2. Overall, the Center on Budget and Policy Priorities found that districts collected just over 2 percent lower on property taxes ending in March 2013 than in the year before.
As we know, property taxes pay much of public education costs. While states have been cut throat in reducing spending, they have not been as vigilant in raising revenue sources through taxes and fees. This makes a dire problem even worse.
3. In 23 states, state and local governments together spend less per student in the poorest districts than those that are more affluent, according to 2012 federal data and reported in The Washington Post.
The differences in funding are severe in some states. Pennsylvania spends 33 percent less on the poorest school districts per-pupil than on the wealthiest. In Missouri, the differential is 17 percent.
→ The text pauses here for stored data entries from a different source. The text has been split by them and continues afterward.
DFT results

Formula  System  Theory  Remark  Energy change on desorption of the etch product [eV]
chlorinated monoclinic HfO2(-111), with 9.2 Cl per nm²  reaction HfH* + 3 Cl* → Hf vacancy + HfHCl3(g) at a top Hf atom (originally bonded to 4 O and 3 Cl), 1.31 nm² cell  ωB97M-V//r2SCAN+rVV10  not checked against measurements; includes the strain of a crowded layer; may include a rearrangement of the surface  2.96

CGe2Mn2Pr (P4/mmm) by MACE-MPA-0 (machine-learned potential) -> stiffness matrix element C44 62.22 GPa
CNNbZr (P4/mmm), at a pressure of 4 GPa by DFT-LDA -> D(EF) 0.348 states/eV per atom, avg. Fermi velocity vF 7.942 10⁵ m/s
CoIr2Ni5Si8 (Pm) by MACE-MPA-0 (machine-learned potential) -> bulk modulus B 172 GPa
C, two-dimensional crystal, isotropic in-plane strain of +0.5% by r2SCAN meta-GGA -> computed Eg 0.00 eV
CdF2I2K2 (P4/mmm) by r2SCAN+rVV10 -> me* 0.39 m_0
O6SnSr2Ti (C2/m) by SevenNet-l3i5 (machine-learned potential) -> atomic volume 13.0 Å3/atom
Ca2CdCo3O6 (Fmmm) by PBE+U -> largest single-site spin moment (m_max) 2.630 Bohr magnetons
La2NiSb4Zn (P-4m2), at a pressure of 2 GPa by GGA-PBEsol -> relative volume variation -2.581 %
C2SiTi (P63mc) by DFT-LDA -> lowest q = 0 optical phonon frequency ν_opt (minus sign if imaginary) 105.9 cm^-1
HgMg5SSe3Te2 (Cm) by GGA-PBEsol -> length of lattice vector a 15.83 angstrom, b-axis length 4.315 angstrom, cell parameter along the c axis 10.22 angstrom, density 4.170 g/cm3, mean nearest-neighbor separation 2.583 angstrom, β (conventional cell) 105.2 deg
ReS2TaTe2 (P3m1) by rev-vdW-DF2 -> ΔHf -0.40 eV per atom
GeSi (P3m1), +0.75% [0001] uniaxial strain by SCAN -> strain-induced change in total energy 1.035 meV atom⁻¹, uniaxial stress (tension positive) 1.453 GPa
Simulation summary

reaction Al(C₂H₅)* + H* → Al* + C₂H₆* on Al/Co-terminated CoAl(110); harmonic transition-state theory on RPBE//rev-vdW-DF2; log10(k_f/s⁻¹) at 200 °C, per site at unit coverages: -8.8; log10(k_f/s⁻¹) at 300 °C, per site at unit coverages: -5.0; log10(k_f/s⁻¹) at 400 °C, per site at unit coverages: -2.3; log10 k_b (s⁻¹ per site, unit coverages) at 300 °C: 2.8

RuOs3Si4 (R3); DFT (r2SCAN) (remark: without LO-TO splitting); ω_max(Γ) 472 cm-1
monoclinic BiNdO4 (C2/c, monoclinic); DFT (r2SCAN) (remark: without LO-TO splitting); ω_max(Γ) 637 cm-1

First-principles data

We ran MACE-MPA-0 (machine-learned potential) on ordered Hg$_{0.5}$Zn$_{0.5}$Se$_{0.25}$Te$_{0.75}$ [P$\bar{4}$m2] (remark: without LO-TO splitting) and found that its highest optical phonon frequency at Γ is 180 cm⁻¹.
We ran DFT-PBEsol on sodium selenate (Na$_2$SeO$_4$) [Cmcm] (using the Na$_2$SO$_4$ cell parameters) (remark: without LO-TO splitting) and found that its highest optical phonon frequency at Γ is 934 cm⁻¹.
We ran PET-OMAD-S (machine-learned potential) on Al$_4$Bi$_3$In$_2$P$_3$ [P3m1] (remark: without LO-TO splitting) and found that its highest optical phonon frequency at Γ is 413 cm⁻¹.
We ran DFT-PBEsol on CuNiRh$_6$ [C2/m] (remark: without LO-TO splitting) and found that its highest optical phonon frequency at Γ is 255 cm⁻¹.
We ran SevenNet-0 (machine-learned potential) on delta-TaN [Fm-3m] (remark: without LO-TO splitting) and found that its highest optical phonon frequency at Γ is 407 cm⁻¹.
When Mg$_5$Ti$_2$ [R$\bar{3}$m] is calculated with MACE-MPA-0 (machine-learned potential) (remark: without LO-TO splitting), the highest optical phonon frequency at Γ is 259 cm⁻¹.
We ran GFN1-xTB (tight binding) on Al$_3$As$_4$Ga$_3$P$_2$ [P3m1] (remark: without LO-TO splitting) and found that its highest optical phonon frequency at Γ is 392 cm⁻¹.
We ran DFT-r2SCAN on ordered Ta$_{0.5}$Nb$_{0.5}$Mo [Pmmm] ((010) plane strained biaxially by -3%) (remark: without LO-TO splitting) and found that its highest optical phonon frequency at Γ is 272 cm⁻¹.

We ran harmonic transition-state theory on optB88-vdW//rev-vdW-DF2 on the reaction CH2CHCHCH2O* + O* → CH2CHCHCHO* + OH* on the Ru(0001) surface (remark: the same calculation in rev-vdW-DF2 missed its lab check on barriers) and found that its common logarithm of the rate constant of the forward reaction in s⁻¹ per site, at 200 °C and unit coverages is -3.4, its common logarithm of the rate constant of the forward reaction in s⁻¹ per site, at 300 °C and unit coverages is -0.5, its common logarithm of the rate constant of the forward reaction in s⁻¹ per site, at 400 °C and unit coverages is 1.6 and its log10(k_rev/s⁻¹) at 300 °C, per site at unit coverages is 1.2.
We ran harmonic transition-state theory on rev-vdW-DF2 on the reaction Mo((CH3)3CN)2(N(CH3)2)2* → Mo(CH3C(CH2)(CH3)N)((CH3)3CN)(N(CH3)2)2* + H* on Mo(321) (remark: this method missed its lab check on barriers) and found that its log10 of the forward rate constant in s⁻¹ at 200 °C is 8.6, its log10 of the forward rate constant in s⁻¹ at 300 °C is 9.3, its log10 of the forward rate constant in s⁻¹ at 400 °C is 9.9, its log10(k_rev/s⁻¹) at 300 °C, per site at unit coverages is -1.0 and its log₁₀ of the surface reaction probability per collision from the gas phase at 300 °C is 0.0.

Calculated properties

Calculations on SnAg₂SrSi (I4mm) with PBEsol yield a volume of 22 Å³ per atom.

Calculated properties

Mg3SeTe2 (P3m1) | DFT-PBE | lowest zone-center optical phonon frequency (negative if imaginary): 35.44 cm^-1 | relative permittivity ε_r (electronic contribution, averaged over directions): 5.288 | directionally averaged long-wavelength refractive index: 2.300
CdZn3S3Se (P3m1), +4.5% biaxial strain in the (0001) plane, other dimensions held | Stillinger-Weber (force field) | lowest zone-center optical phonon frequency (negative if imaginary): 48.87 cm^-1
Rb2Mg2SbBi (P4mm) | DFT-PBE | lowest zone-center optical phonon frequency (negative if imaginary): 55.24 cm^-1
marcasite-type NiSb2, ε_biax = +0.8% in the (010) plane | DFT-r2SCAN | lowest zone-center optical phonon frequency (negative if imaginary): 86.69 cm^-1
rhombohedral Sb (R-3m), +4.5% shear strain between [0001] and [1-100] | PET-OMat-S (machine-learned potential) | lowest zone-center optical phonon frequency (negative if imaginary): 106.0 cm^-1
O5Ta2 (Pmmn) | DFT-PBEsol | lowest zone-center optical phonon frequency (negative if imaginary): 14.95 cm^-1 | relative permittivity ε_r (electronic contribution, averaged over directions): 5.491 | directionally averaged long-wavelength refractive index: 2.343 [experiment: O5Ta2 (phase not stated): electronic permittivity 4.84 (refractive index squared), refractive index 2.24 (single crystal, at 514.5 nm)]
MoRu (P-6m2), at 2.5 GPa | rev-vdW-DF2 | lowest zone-center optical phonon frequency (negative if imaginary): 135.6 cm^-1
rhombohedral BaO3Ti (R3m), ε_biax = +1.2% in the (0001) plane | DFT-PBE | lowest zone-center optical phonon frequency (negative if imaginary): 139.9 cm^-1
Ga3ScO6 (R3) | SevenNet-l3i5 (machine-learned potential) | lowest zone-center optical phonon frequency (negative if imaginary): 145.3 cm^-1
MgAlCH (P4/mmm) | DFT-PBEsol | lowest zone-center optical phonon frequency (negative if imaginary): 193.1 cm^-1
HfSnTe4, 2D slab | PET-MAD-S 1.6 (machine-learned potential) | lowest zone-center optical phonon frequency (negative if imaginary): 39.71 cm^-1
S2TeZn3 (I-4m2), ε_biax = -4.5% in the (001) plane, all other strains zero | Stillinger-Weber (force field) | lowest zone-center optical phonon frequency (negative if imaginary): 93.22 cm^-1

Simulation summary

MgHg4Te5 (I-4m2), interstitial Li by r2SCAN+rVV10 (remark: may include the filling of a band) → Eb of one added Li atom 0.73 eV, intercalation voltage for one added Li atom 0.73 V
monoclinic Mg₂Cd₂TeSe₃ (C2), Liᵢ center by r2SCAN+rVV10 (remark: may include the filling of a band) → Eb of one added Li atom -0.04 eV, intercalation voltage for one added Li atom -0.04 V
HgCdTe2 (R3m), interstitial Li by r2SCAN+rVV10 → Eb of one added Li atom 0.64 eV, intercalation voltage for one added Li atom 0.64 V, V(host + one Li atom) − V(host) 19.3 Å^3, change in total cell magnetisation on addition of one lithium atom 0.00 Bohr magnetons
monoclinic HfZr₅C₄ (C2/m), Liᵢ center by r2SCAN meta-GGA → Eb of one added Li atom -2.80 eV, intercalation voltage for one added Li atom -2.80 V, V(host + one Li atom) − V(host) 11.2 Å^3, change in total cell magnetisation on addition of one lithium atom 0.69 Bohr magnetons
Zr4N3 (C2/m), interstitial Li by r2SCAN meta-GGA → Eb of one added Li atom -3.34 eV, intercalation voltage for one added Li atom -3.34 V, V(host + one Li atom) − V(host) 9.5 Å^3, change in total cell magnetisation on addition of one lithium atom 0.00 Bohr magnetons
orthorhombic ZnZr₆N₄ (Cmcm), Liᵢ center by r2SCAN meta-GGA → Eb of one added Li atom -2.96 eV, intercalation voltage for one added Li atom -2.96 V, V(host + one Li atom) − V(host) 8.6 Å^3, change in total cell magnetisation on addition of one lithium atom 0.00 Bohr magnetons
monoclinic Ir₂Ge₅ (C2/c), Liᵢ center by r2SCAN meta-GGA → Eb of one added Li atom 0.17 eV, intercalation voltage for one added Li atom 0.17 V, V(host + one Li atom) − V(host) 13.2 Å^3, change in total cell magnetisation on addition of one lithium atom 0.00 Bohr magnetons
monoclinic Gd₂W₄O₁₅ (P2₁/c), Liᵢ center by r2SCAN meta-GGA → Eb of one added Li atom 0.93 eV, intercalation voltage for one added Li atom 0.93 V, V(host + one Li atom) − V(host) -3.0 Å^3, change in total cell magnetisation on addition of one lithium atom 1 Bohr magnetons
orthorhombic Sc₄HfN₅ (Immm), Liᵢ center by r2SCAN meta-GGA → Eb of one added Li atom -3.29 eV, intercalation voltage for one added Li atom -3.29 V, V(host + one Li atom) − V(host) 6.5 Å^3, change in total cell magnetisation on addition of one lithium atom 0.00 Bohr magnetons
Zr3Al3C5 (P63/mmc), interstitial Li by r2SCAN meta-GGA → Eb of one added Li atom -1.33 eV, intercalation voltage for one added Li atom -1.33 V, V(host + one Li atom) − V(host) 5.0 Å^3, change in total cell magnetisation on addition of one lithium atom 0.00 Bohr magnetons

Across the United States, states and localities spend 15 percent less on average per pupil in the poorest districts than in the most affluent, according to the Washington Post.
4. Poverty makes it more difficult for children to succeed in school. These students tend to have more needs than their middle-class and well-off peers. Consider that children from poor families also are behind their counterparts on nearly every measure of academic achievement. Then look even deeper and note that children living in poverty often come to school without having had enough sleep, and without having had breakfast. They often experience family violence, abuse, secondhand smoke, neglect, poor clothing and shoes. Even though they have limited experiences in the world, they may not be able to pay for field trips and cannot pay for extracurricular activities of any kind, which could actually expand their experience base. This is the frightening reality for millions of children, and teachers are very likely to have impoverished students in their class.
5. Less state spending on education certainly affects the learning experience but it also impacts other areas of the economy. Unemployed teachers and administrators have less to pump back into the economy and the viscous cycle of K-12 underfunding is furthered.
While unemployment is a factor in poverty for some, there are many who are employed and still live below the poverty line. A higher level of education is needed for high paying jobs that can support a family. It is difficult to support a family with a minimum wage job, even when working full-time. The conundrum is furthered when school funding is diminishing--removing one more source of hope for ending the cycle.
If we cannot fully fund our public schools how can we expect things like the achievement gap to close or high school graduation rates to rise? It was understandable that budgets had to be slashed when the bottom dropped out of the economy but now that we are in a more stable place, it is time to get back to funding what matters most: the education of our K-12 students.
How do you think we can address the intersecting issues of poverty and school funding in our public school system?